Rebecca Spalding and Rachel Keane are using the Storyline approach to develop their pupils’ language and literacy skills. They are class teachers at Moray Primary school – Rebecca has a primary 1 class, and Rachel teaches primary 2 pupils. They chose a Fairy tale context to target specific language skills and have been supporting each other in planning the structure of their storyline episodes since February. Both teachers feel the approach has had a very positive impact on their pupils’ literacy and personal skills.
The photos throughout this post evidence pupil development of sequencing skills within language tasks, creating a variety of texts, and the development of independent writing.

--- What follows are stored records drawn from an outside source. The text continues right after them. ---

When ordered HfGe<sub>0.25</sub>Sn<sub>0.75</sub> [P-43m, No. 215] is calculated with r²SCAN, the density is 7.193 g/cm³, the mean distance to the nearest neighbour is 2.705 Å, the lattice constant a is 6.413 Å and the mean distance from the Hf site to its 4 nearest neighbours is 2.780 Å.

When CdMnP [P4/nmm, No. 129] is calculated with MACE-MPA-0 (machine-learned potential) (remark: doubtful: it relaxed to a cell whose proportions differ from the given one's by over 8%), the volume is 15.6 Å³/atom.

Calculated properties

* As dangling bond (backed by one Al, one Ga and one In) with added Cl near the interface of Al2O3 on As-terminated In0.5Ga0.5As(001), 0.8 Å into the In0.5Ga0.5As from interface 2, the lower As-terminated (001) face of In0.5Ga0.5As against Al2O3: HISS (remark: one site in one model; the defect moves or rebonds away from this site; the site was built around H, so may be tight; a lower structure may be missing; the passivant doesn't stay bonded at the defect; includes a wider rearrangement of the stack; not checked against measurements) reaction energy ΔE of passivation by atom exchange with Cl₂ molecules, for a Fermi level in the middle of the In₀.₅Ga₀.₅As band gap (ΔE < 0 if exothermic) -1.35 eV, passivation reaction energy (negative if exothermic) from HCl, releasing 1/2 H2 (Fermi level at mid-gap of In0.5Ga0.5As) -0.33 eV
* an O vacancy with added Cl near the interface of amorphous Al2O3 on amorphous InGaZnO4, 2.4 Å into the amorphous InGaZnO4 from interface 1: HISS (remark: one site in one model; a nearby site is lower; a lower state of another sort isn't counted; a lower structure may be missing; not checked against measurements) passivation energy with respect to molecular Cl₂ for EF at midgap of amorphous InGaZnO₄ (exothermic < 0) -1.14 eV, E_reaction (passivation by HCl, −1/2 H₂) at EF = E_midgap of a-InGaZnO₄, negative for exothermic -0.12 eV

First-principles data

formula; symmetry; method; result
Na₅NbO₅ (sodium niobium oxide); C2/c; r2SCAN meta-GGA; ε_∞ (r2SCAN) 2.85
ScCrC₂ (scandium chromium carbide); P6₃/mmc; DFT (PBE); magnetization M 0.0 Bohr magnetons per atom
HoScB₄ (holmium scandium boride); P6/mmm; r2SCAN meta-GGA; electrical resistivity due to phonon scattering at room temperature in the direction of highest conductivity, calculated with r²SCAN 11.44 μΩ-cm
NaPaN₂ (sodium protactinium nitride); I4₁/amd; r2SCAN meta-GGA; "density 7.88 g cm⁻³; cohesive energy per atom 5.68 eV/atom"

ReCaB3 (P2_1/m, No. 11) by r2SCAN => magnetic moment per atom 0.00 μ_B/atom
ScZrN2 (I41/amd) by r2SCAN => magnetic moment per atom 0.00 μ_B/atom
SnIrU (P-62m, No. 189) by PBE => magnetic moment per atom 0.71 μ_B/atom
Te2SO7 (Pmn2_1, No. 31) by PBE => magnetic moment per atom 0.00 μ_B/atom
Cd2EuAs2 (P-3m1, No. 164) by r2SCAN => magnetic moment per atom 1.40 μ_B/atom; vs lab value: saturation moment per atom 1.42 μB (trigonal layered, in a saturating field, 2 K, SQUID magnetisation)
AuPt (P6_3mc, No. 186) by r2SCAN => magnetic moment per atom 0.00 μ_B/atom
H6Si5O7 (C2) by PBE => magnetic moment per atom 0.00 μ_B/atom
Pb5TlMg13 (Pmmm, No. 47) by r2SCAN => magnetic moment per atom 0.00 μ_B/atom
MgMnO4H2 (C2/m, No. 12) by PBE => magnetic moment per atom 0.00 μ_B/atom
MoFe3Li4O8 (C222, No. 21) by r²SCAN+U => magnetic moment per atom 0.00 μ_B/atom
Ni2MgY2Lu4 (Immm, No. 71) by r2SCAN => magnetic moment per atom 0.00 μ_B/atom
CrMn4LiO8 (Cm, No. 8) by r²SCAN+U => magnetic moment per atom 0.64 μ_B/atom
PdRaI6 (R-3, No. 148) by r²SCAN+rVV10 => magnetic moment per atom 0.00 μ_B/atom
Cs2O (R-3m) by PBE => magnetic moment per atom 0.00 μ_B/atom
TaWSe (P4/nmm) by r²SCAN+rVV10 => magnetic moment per atom 0.00 μ_B/atom
cubic potassium cadmium fluoride (Pm-3m, No. 221) by PBE0 => magnetic moment per atom 0.00 μ_B/atom
Al2SiO2N2 (R3m, No. 160) by r2SCAN => magnetic moment per atom 0.00 μ_B/atom
CdRb2P2O7 (P2_1/c, No. 14) by r²SCAN+rVV10 => magnetic moment per atom 0.00 μ_B/atom
LiGaSiS4 (I-4) by HSEsol => magnetic moment per atom 0.00 μ_B/atom
CsBaUZrO6 (P-421m) by r2SCAN => magnetic moment per atom 0.00 μ_B/atom
Mg3Zr2N3 (I4/mmm) by r2SCAN => magnetic moment per atom 0.00 μ_B/atom
Cs3ScF6 (P21/c) by r2SCAN => magnetic moment per atom 0.00 μ_B/atom
SnPt3Ca2 (P6/mmm, No. 191) by r2SCAN => magnetic moment per atom 0.00 μ_B/atom
KCrF3 (C2/m) by PBE => magnetic moment per atom 0.00 μ_B/atom
SnRh2Np (Fm-3m, No. 225) by r2SCAN => magnetic moment per atom 0.00 μ_B/atom
AlZn2CuTe4 (I-42m, No. 121) by r2SCAN => magnetic moment per atom 0.00 μ_B/atom
OsFeO4 (P312, No. 149) by r²SCAN+U => magnetic moment per atom 0.67 μ_B/atom
Ta3TiN2Cl (P-3m1, No. 164) by PBE => magnetic moment per atom 0.00 μ_B/atom
CrSc2FeN4 (Fmmm, No. 69) by HSE06+D3 => magnetic moment per atom 0.00 μ_B/atom
lithium triborate (C2, No. 5) by r2SCAN => magnetic moment per atom 0.00 μ_B/atom
Zr3Hf3N (P31m, No. 157) by r2SCAN => magnetic moment per atom 0.00 μ_B/atom
PtFe3Y2 (R-3m, No. 166) by PBE => magnetic moment per atom 0.99 μ_B/atom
Compound  Symmetry  System  Theory  Result
NaCl-type LaO  -  (100) face  GGA-PBE  surface energy γ 0.74 J/m^2
cadmium chloride (CdCl$_2$)  Pnnm  -  r2SCAN+D4  net magnetic moment μ 0.00 μB/atom
intermetallic TbTh$_2$Al$_6$  C2/m  -  r²SCAN  average volume per atom 23.0 Å^3/atom
barium gold iodide (Ba$_2$AuI$_2$)  R$\bar{3}$m  -  vdW-DF3-opt2  average volume per atom 44.3 Å^3/atom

Compound & Space group & Method & θ_D^el [K] \\
\hline
Mn2Te3 & #193 & DFT (PBEsol) & 249.2 \\
Fe2Ga8AlIn & I4/m & PET-OMat-S (machine-learned potential) & 293.3 \\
First-principles data

Formula  Symmetry  Case  Method  Remark  Substitution energy [eV]
ordered Ga0.5Al0.5P  #156  C-on-P substitution (next to 3 Al and 1 Ga), 1-in-18 replacement  DFT-PBEsol  -  2.28
ordered Ge0.3Si0.7  #8  Al-on-Si substitution (site 6 of 7), 1-in-21 replacement  DFT-PBE  doubtful  0.58
NaCl-type NaH  -  Al-on-Na substitution, 1-in-16 replacement  SCAN  doubtful: it includes the strain energy of another functional's geometry  2.54
SrAl2Si2  #164  Pb-on-Al substitution, 1-in-12 replacement  DFT-PBE  doubtful: it includes the strain energy of another functional's geometry  1.37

Computed values

GGA-PBEsol run on CuAu-ordered CuInSe2, biaxially strained by +2% in the (001) plane finished: volume = 24 A^3/atom; vs observed: unstrained CuInSe2 (I-42d): volume = 24.30 Å³/atom (293 K, diffraction)
GGA-PBEsol run on Ca1 Cu2 S4 Zr1 in #7, biaxially strained by +3.6% in the (100) plane finished: energy relative to the unstrained structure = 19.25 meV/atom, mean biaxial stress (tension positive) = 4.597 GPa
SCAN run on Hf1 La1 N1 O2 in #51 finished: calculated band gap = 1.7 eV; vs observed: Hf1 La1 N1 O2 (Pnma): band gap = 3.35 eV
optB88-vdW run on Al2 Se1 Te1 in #8 finished: volume = 29 A^3/atom
GGA-PBE run on Ag2TaNbO6 in R-3 (remark: doubtful: it includes the strain energy of another functional's geometry) finished: formation energy = -1.9 eV atom⁻¹
PBE+D3(BJ) run on SnCuO2 in P4mm finished: frequency of the lowest Γ-point optical mode (negative values denote imaginary frequencies) = 148.8 cm-1
GW (G0W0 from LDA) run on CaSiO3 in Pm-3m, on the lattice of PbSiO3 finished: calculated smallest direct gap = 4.840 eV
rev-vdW-DF2 run on F2 H4 N2 Sn1 in #12, +1.5% [001]/[010] shear strain finished: calculated band gap = 3.0 eV
r²SCAN run on Ni1 P4 Si3 in #121, under 6 GPa finished: frequency of the lowest Γ-point optical mode (negative values denote imaginary frequencies) = 139.9 cm-1
LDA run on F2 O1 Sn2 in #12 (remark: doubtful: it includes the strain energy of another functional's geometry) finished: formation energy = -2.1 eV atom⁻¹
EAM (force field) run on Co1 Mo1 Ni1 Ti1 in #216 finished: B0 = 141 GPa
GGA-PBE run on Ge1 Ti1 in #216 (remark: doubtful: the cell is unstable against strain in DFT) finished: elastic modulus C11 = 52.22 GPa, elastic modulus C12 = 65.23 GPa, elastic modulus C44 = -10.82 GPa
GGA-PBE run on Cd1 Zn3 in #25, +1.6% strain applied along the [010] axis finished: volume = 17 A^3/atom
LDA run on Cd1 Mg2 O3 in #12 finished: calculated band gap = 2.1 eV
revTPSS run on Cd3 Pd3 Sb2 in #6 finished: electronic DOS g(EF) = 0.390 states/eV per atom
CHGNet 0.3.0 (machine-learned potential) run on As2 B1 Ga1 in #160, biaxially strained by +2% in the (10-10) plane finished: energy relative to the unstrained structure = 4.228 meV/atom, mean biaxial stress (tension positive) = 1.498 GPa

First-principles data

| formula | symmetry | case | method | result | lab value |
|---|---|---|---|---|---|
| Sn3MgO4 | Amm2 | +0.8% biaxial strain in the (001) plane | PBE+D3(BJ) | lowest q = 0 optical phonon frequency ν_opt (minus sign if imaginary) 76.32 cm-1; average ε∞ 6.385 | - |
| K3BaSe2Cl | P4/mmm | - | PET-OMat-S (machine-learned potential) | lowest q = 0 optical phonon frequency ν_opt (minus sign if imaginary) -43.22 cm-1 | - |
| LaH2F | P6/mmm | - | GGA-PBEsol | lowest q = 0 optical phonon frequency ν_opt (minus sign if imaginary) 46.41 cm-1; average ε∞ 3.985 | - |
| TaOs2Al | Fm-3m | keeping the VOs2Al lattice | DFT-LDA | lowest q = 0 optical phonon frequency ν_opt (minus sign if imaginary) 204.3 cm-1 | - |
| NbCu | R-3m | - | SevenNet-l3i5 (machine-learned potential) | lowest q = 0 optical phonon frequency ν_opt (minus sign if imaginary) 91.42 cm-1 | - |
| distrontium germanide | P63/mmc | - | SevenNet-0 (machine-learned potential) | lowest q = 0 optical phonon frequency ν_opt (minus sign if imaginary) 14.18 cm-1 | - |
| ZrSnS4 | P2/m | - | vdW-DF | lowest q = 0 optical phonon frequency ν_opt (minus sign if imaginary) 21.95 cm-1 | - |
| hafnium triselenide | - | 2D sheet | WC | lowest q = 0 optical phonon frequency ν_opt (minus sign if imaginary) 39.48 cm-1 | - |
| rock-salt silver(I) chloride | Fm-3m | biaxially strained by +1% in the (001) plane | DFT-LDA | lowest q = 0 optical phonon frequency ν_opt (minus sign if imaginary) 116.2 cm-1; average ε∞ 5.815; orientationally averaged refractive index in the long-wavelength limit 2.411 | unstrained AgCl (Fm-3m): electronic permittivity = 3.92 (298 K), refractive index = 2.071 (at 589.3 nm) |
| W3Ti2 | C2/m | - | EAM (force field) | lowest q = 0 optical phonon frequency ν_opt (minus sign if imaginary) 97.05 cm-1 | - |
| WSSe | P-3m1 | +3% biaxial strain in the (0001) plane, other dimensions held | PBE+D3(BJ) | lowest q = 0 optical phonon frequency ν_opt (minus sign if imaginary) 23.20 cm-1 | - |
| ordered Hf0.5Zr0.5 | P-6m2 | biaxially strained by -3% in the (0001) plane | PET-OMAD-S (machine-learned potential) | lowest q = 0 optical phonon frequency ν_opt (minus sign if imaginary) 51.08 cm-1 | - |
| ordered Ta0.5Nb0.5C | Pmm2 | keeping the TaNbN2 lattice | PET-OMAD-S (machine-learned potential) | lowest q = 0 optical phonon frequency ν_opt (minus sign if imaginary) 138.1 cm-1 | - |
| B2 MgAg | - | biaxially strained by -1.5% in the (111) plane | SevenNet-0 (machine-learned potential) | lowest q = 0 optical phonon frequency ν_opt (minus sign if imaginary) 165.1 cm-1 | - |
| tetragonal AgI | P4/nmm | +1.5% biaxial strain in the (001) plane | PBE+D3 | lowest q = 0 optical phonon frequency ν_opt (minus sign if imaginary) -27.14 cm-1 | - |
| barium sulphide | P63/mmc | starting prototype: wurtzite | DFT-LDA | lowest q = 0 optical phonon frequency ν_opt (minus sign if imaginary) 60.91 cm-1; average ε∞ 4.075; orientationally averaged refractive index in the long-wavelength limit 2.019; birefringence Δn (ne − no) 0.128 | BaS (Fm-3m): refractive index = 2.155 (at 589 nm, 298 K); BaS (rock-salt, Fm-3m): electronic permittivity = 4.64 |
With PBE+D3(BJ), we obtain for NbWS4 (space group P-6m2) (+2% biaxial strain in the (0001) plane) a computed energy gap of 0.00 eV.
Calculations on W2Mo2SSe7 (space group P3m1) with vdW-DF-cx yield a computed energy gap of 0.69 eV.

Calculations on rhombohedral Ag$_{2}$Mn$_{2}$NiO$_{6}$ [R3] with DFT-PBEsol yield an average electron effective mass of 1.25 m_0.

Rebecca feels that her pupils are better able to write sentences, and can interpret visual texts and re-tell stories with much more confidence and flair. Her class get so excited each time a letter or a message or book is left by the “dragon” (their main storyline character). The dragon leaves a trail of glitter to let the children know he has been, and they’ve decided that he sneaks in through their classroom window when they are not in school. The children are thrilled when each message appears and relish the tasks they need to do for the dragon. This approach motivates and engages the children and they can’t wait to post their messages into the dragon mailbox.
Rachel’s class have a knight as their main character and their classroom includes a wonderful castle frieze and life-size drawbridge where the children can play. Both classrooms are very stimulating learning environments because they have evolved and been led by the pupils’ response to the clues and messages received. The messages from the knight enable the children to take a problem-solving approach to each task he sets. Pupils are developing their creativity skills and a positive mindset towards their literacy. The photos show how relevant each literacy experience has been for the children, and where Rachel and Rebecca have taken advantage of natural links across learning. (Growing a bean when studying Jack and the Beanstalk, applying measuring skills and completing a technology/expressive arts rich homework task).
Rachel feels her pupils are much more engaged in their work. They are more confident about their literacy skills and are more willing to share their ideas and suggestions. They can sequence a story better and are more independent when writing.
One of the most noticeable changes for Rachel and Rebecca has been the increase in pupils choosing to read. Pupils are reading for enjoyment and picking up books much more often than before. Both teachers feel they have been able to build personalisation and choice into their storyline by following the prior knowledge their pupils have of traditional tales. Using these stories as a focus fits well with the discrete active literacy work being done in class, and offers opportunities for pupils to broaden, challenge and apply their literacy skills. Both classes are perfecting their classrooms and preparing for their big storyline celebration in the last week of term. The pupils are looking forward to sharing their learning with the guests they have invited along.